Editor’s note — Reporting for this story was originally completed in the 2022 fall semester for a JOUR 89A class project titled “Smells Like Zine Spirit.”

A single block of Moody Street in Waltham, between Whitney Street and Taylor Avenue, is home to not one, not two, but three dollar stores. One is the ubiquitous chain store, Family Dollar. The other two, however, are local, family-run establishments, staples of the bustling shopping district: Shah Dollar Value and J & M Dollar Discount. 

Located at the intersection of Moody and Taylor streets, Shah Dollar Value has been owned and operated for fifteen years by husband and wife duo Biba Fatima and Syed Shah. Their prices, Fatima said in a Nov. 14, 2022, interview, “aren’t as cheap as they used to be, but compared to other stores, people don’t think it’s as expensive here.” She continued by saying their commitment to keeping prices reasonable is something “we still have to honor,” and that they are trying their best to do so in the face of inflation. 

The setup at Shah is visually striking: novelty lights flash, spin, and even bubble in the form of small fountains around the store. The Family Dollar, a national chain with a location further north up Moody Street, also carries novelty lighting, but not of the same wild variety Shah does. Winder Mayen, an employee at Shah said they had ordered 50 unique lamps that looked like a tornado spinning inside a candle after Fatima said to put one on display at the counter.
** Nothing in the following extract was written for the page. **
Simulation summary

compound; symmetry; system; functional; remark; result
Cr4Ru; I4/m; -; PBEsol+DMFT; -; "largest long-lived d-shell local moment in the paramagnetic state 0.220 μB; largest instantaneous d-electron local moment 1.966 μB; effective mass enhancement 1.281"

Three days later, their stock was emptied. 

SHAH: Shah Dollar Value carries a variety of novelty lighting.

SHAH: Shah Dollar Value carries a variety of novelty lighting.
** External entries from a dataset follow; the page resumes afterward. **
DFT results

Crystal; Case; Method; Remark; Thermochemical threshold energy at 0 K [eV]
gas-phase dissociative ionization e⁻ + GaHEt2 → GaHEt⁺ + C2H5 + 2 e⁻; -; B2GP-PLYP-D3(BJ)//ωB97X-D3(BJ); not checked against measurements; 9.23
process AlH2(OH2)(g) + e⁻ → AlH(OH2)(g) + H⁺(g) + 2e⁻; -; r2SCAN-D4//ωB97X-D3(BJ); "not checked against measurements; a structure keeps a stray imaginary mode"; 16.15
gas-phase ion-pair formation e⁻ + TiCpF → TiCp⁺ + F⁻ + e⁻; -; CCSD(T)//ωB97X-D3(BJ); not checked against measurements; 9.03
gas-phase dissociative ionization e⁻ + InH2(NMe2) → InH(NMe2)⁺ + H + 2 e⁻; -; CCSD(T)//ωB97X-D3(BJ); not checked against measurements; 9.55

A block north of Shah, J & M Dollar Discount has been housed on the corner of Moody and Gordon streets since owner Harry Singh opened the store in 2005. He and his family live in Waltham and are frequent customers of Moody’s many grocery stores. They eventually decided to open their own store on the street, figuring that the area’s high foot traffic would bring customers into the store. 

In his 17 years of running J & M, Singh has seen customers “get married, and their kids growing up.” During our conversation,  a customer came in to buy lottery tickets — he greeted Singh with a “nice to see you again.” Singh offered him a cup of tea or coffee while the man sat down at a folding chair, nestled among the various surfaces overflowing with merchandise, to do his scratch-offs. 
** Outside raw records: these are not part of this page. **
First-principles data

At the optB86b-vdW level, Mg2NiAu4 (I4/mmm) shows a N(E) within ~0.2 eV of EF of 0.335 states/eV per atom.
At the optB88-vdW level, SnPtS2Te2 (P3m1) ((0001) in-plane biaxial strain of -1%) shows a N(E) within ~0.2 eV of EF of 0.265 states/eV per atom.
According to SOGGA, CoPd7 (Fm-3m) has a N(E) within ~0.2 eV of EF of 1.582 states/eV per atom, a degree of spin polarisation around EF of -48.17 % and a largest local magnetic moment (spin contribution) of 2.153 μ_B.
According to r2SCAN+D3(BJ), Ba2LiCu (P4/mmm) has a N(E) within ~0.2 eV of EF of 0.924 states/eV per atom.
At the r²SCAN level, NiGe (P4/nmm) ((110) in-plane biaxial strain of -3%) shows a N(E) within ~0.2 eV of EF of 0.302 states/eV per atom, a mean carrier speed at the Fermi energy of 5.887 10⁵ m/s, a ΔE vs. the undeformed cell of 29.89 meV/atom and an average in-plane stress (σxx + σyy)/2 (tensile > 0) of -13.23 GPa.
According to r2SCAN+rVV10, YZn2Ge (P4/mmm) ((001) in-plane biaxial strain of +0.8%) has a N(E) within ~0.2 eV of EF of 0.267 states/eV per atom and a mean carrier speed at the Fermi energy of 9.684 10⁵ m/s.
According to LDA, Sc3AgAl2 (P4/mmm) (remark: doubtful) has a N(E) within ~0.2 eV of EF of 0.661 states/eV per atom.
According to HSE06, HfRuRh2B (P4/mmm) has a N(E) within ~0.2 eV of EF of 0.446 states/eV per atom.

“If two or three customers ask for something, we get it,” Singh said, describing the prioritization of customer satisfaction as a key part of his business model. 

Finding everything you need in one store is rare; finding it all to be reasonably priced, as well, is almost unheard of. J & M has a long-lasting relationship with wholesale sellers Singh met at trade shows. Singh said this process was about “finding vendors we know customers can afford to pay.” When he chooses to buy an item wholesale, “[It’s] me saying I’d be [personally] comfortable paying this [price] for this item.” 

On a Monday afternoon in mid-November, it was City employee Eddie Callahan’s first time at J & M. He was immediately enchanted. “This store is awesome,” he exclaimed, after Singh told him they had the exact remote control model Callahan was looking for. “I’m so glad they have this remote … and they have everything,” he said. 

Singh said that as a storeowner, he keeps the needs of the Waltham community in mind. “People aren’t driving Ferraris here. We…keep it [at] Honda Accord prices,” he said.

But when asked what kept customers returning to J & M, Singh did not mention low prices or customer satisfaction: “My personality,” he said with a smile. “How many places do people remember your name?”